A few comments above. General case, I don't see the benefit of getting constructs like:
`hsa_signal_t get() const { return Signal; }`
can we either not allow access to the private member, or just make it public and drop the getter?
================
Comment at: openmp/libomptarget/plugins-nextgen/amdgpu/src/rtl.cpp:181
+ /// Getter of the HSA memory pool.
+ hsa_amd_memory_pool_t get() const { return MemoryPool; }
+
----------------
this is pointless, just make the member public if we have to leak it. but again, existing code...
================
Comment at: openmp/libomptarget/plugins-nextgen/amdgpu/src/rtl.cpp:220
+ const llvm::SmallVector<hsa_agent_t> &Agents) const {
+ // TODO: Ensure it is possible to enable the access.
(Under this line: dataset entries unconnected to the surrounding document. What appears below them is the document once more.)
otherwise H-covered 4H-SiC(000-1) with bilayer steps, band of the C-H stretch of CH bonded to three Si (one mode per cell) at the reacting site after the step SiH4(g) → SiH3* + H* (at an atom of a step's edge and the lower terrace's nearest (bare Si and bare C); with very narrow terraces), simulation cell of 2.6 nm² by DFT (PBEsol) (remark: the product may have lower forms) → harmonic normal-mode frequency 2929 cm-1
low-density a-InGaZnO4 model with ρ = 4.75 g·cm⁻³, In atom (bonded to 5 O; 3.59 Å from the defect) at an O vacancy holding one H (charge +1; as H on metal; the missing O was bonded to 2 In and 1 Zn; nearest metals In at 1.7 Å, In at 2.4 Å, Ga at 3.1 Å, Zn at 3.3 Å and In at 3.6 Å) by LAK on r2SCAN geometries (remark: such values missed their lab check, which had only other elements; a learned potential made the glass) → ¹¹⁵In nuclear quadrupole coupling constant (C_Q) 342 MHz
gallium nitride (GaN), nitrogen–nitrogen complex (N_i–N_i), charge +1, spin 1/2, about C1 symmetry, nucleus: Ga with 4 N at 1.91 to 1.96 Å, 2.45 Å from the atom with the most spin by PBEsol on HSE06 geometries → e²qQ/h for ⁶⁹Ga 20.7 MHz, N↑ − N↓ in the atom's Voronoi cell 0.011 electrons
V_O with added F near the a-HfO2/a-SiO2 interface, 1.2 Å from interface 1 on the amorphous HfO2 side by HISS (remark: one site in one model; includes a wider rearrangement of the stack; not checked against measurements) → binding energy of F relative to a free F atom (positive if bound), charge state +1 before and after binding 7.05 eV, binding energy E_b referenced to an isolated F atom, positive for a bound state, for the Fermi level at the conduction band minimum of amorphous HfO2 4.99 eV
GeSi3 (space group P-4m2), copper dopant on a germanium site, atomically ordered alloy by DD-RSH-CAM (remark: less sure for a partly filled d or f shell; a charge may not be stable; this method missed its lab check) → ε(−/2−) − E_v 0.84 eV, E_c − ε(−/2−) 0.05 eV
asymmetric 44.4° grain boundary (1 -11 5)/(-1 -1 1) (Σ21) in fcc Ir by RPBE (remark: not checked against measurements) → grain boundary energy per unit area 1.61 J/m^2
AlH3/NiAl(110) with mixed Al/Ni termination by detailed balance with unit sticking on r2SCAN+rVV10//rev-vdW-DF2 (remark: the same calculation in rev-vdW-DF2 missed its lab check on binding energies) → log₁₀ of the desorption rate coefficient in s⁻¹ at 200 °C -9.5, log₁₀ of the desorption rate coefficient in s⁻¹ at 300 °C -5.0, log₁₀ of the desorption rate coefficient in s⁻¹ at 400 °C -1.9
gaseous HfCl3(StBu), name: (tert-butanethiolato)trichlorohafnium by B2GP-PLYP-D3(BJ)//ωB97X-D3(BJ) (remark: not checked against measurements) → VIE 9.32 eV, adiabatic ionisation potential (AIP) 8.91 eV, electron affinity at the fixed neutral geometry 0.64 eV, EA (adiabatic) 0.96 eV, vertical detachment energy of the anion 1.55 eV
*SiHOH → *SiOH + *H over Ru(10-11) by optB88-vdW//rev-vdW-DF2 (remark: not checked against measurements) → ΔE_rxn (species adsorbed separately) -0.82 eV
Si3H8(a) → SiH3SiH2SiH2(a) + H(a) on the Si-terminated (112) face of the tetragonal polymorph of WSi2 by rev-vdW-DF2 → transition-state Si–H bond length for the bond being broken 1.63 angstrom, rigid-slab imaginary frequency at the first-order saddle point, given as a positive number 188 cm-1, q_Bader(ads) at the TS -0.24 e, ΔE_ZPE‡ for the forward reaction -0.08 eV
thermal Mo ALD on Mo(110) (MoF6/purge/AlH3(N(CH3)3)/purge), doses: 10 Pa for 2 s then 100 Pa for 10 s, with 5 s purges by a mean-field microkinetic model on optB88-vdW//rev-vdW-DF2 (worse than guessing on published processes) (remark: this model missed its lab check; some by-products' volatility is assumed; saturation is unsure, as dense layers rebuild the surface; no growth of Mo, with solid AlN favoured; that may be false, as this functional puts deposition too far uphill; the co-reactant alone keeps depositing its own metal) → net Mo GPC at 200 °C 0.00 atoms/nm²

This can be retrieved
+ // through HSA_AMD_AGENT_MEMORY_POOL_INFO_ACCESS. If it is not possible,
----------------
this is a scary comment, though presumably in existing code
================
Comment at: openmp/libomptarget/plugins-nextgen/amdgpu/src/rtl.cpp:292
+
+ *PtrStorage = MemoryManager->allocate(Size, nullptr);
+ if (*PtrStorage == nullptr)
----------------
jdoerfert wrote:
> jhuber6 wrote:
> > I'm not deeply familiar with the `MemoryManager`, but I thought that we didn't use it for AMD because the HSA plugin already handled its own caching in the memory pool? Maybe @JonChesterfield and @tianshilei1992 could comment further.
> I'm generally in favor of using it either way.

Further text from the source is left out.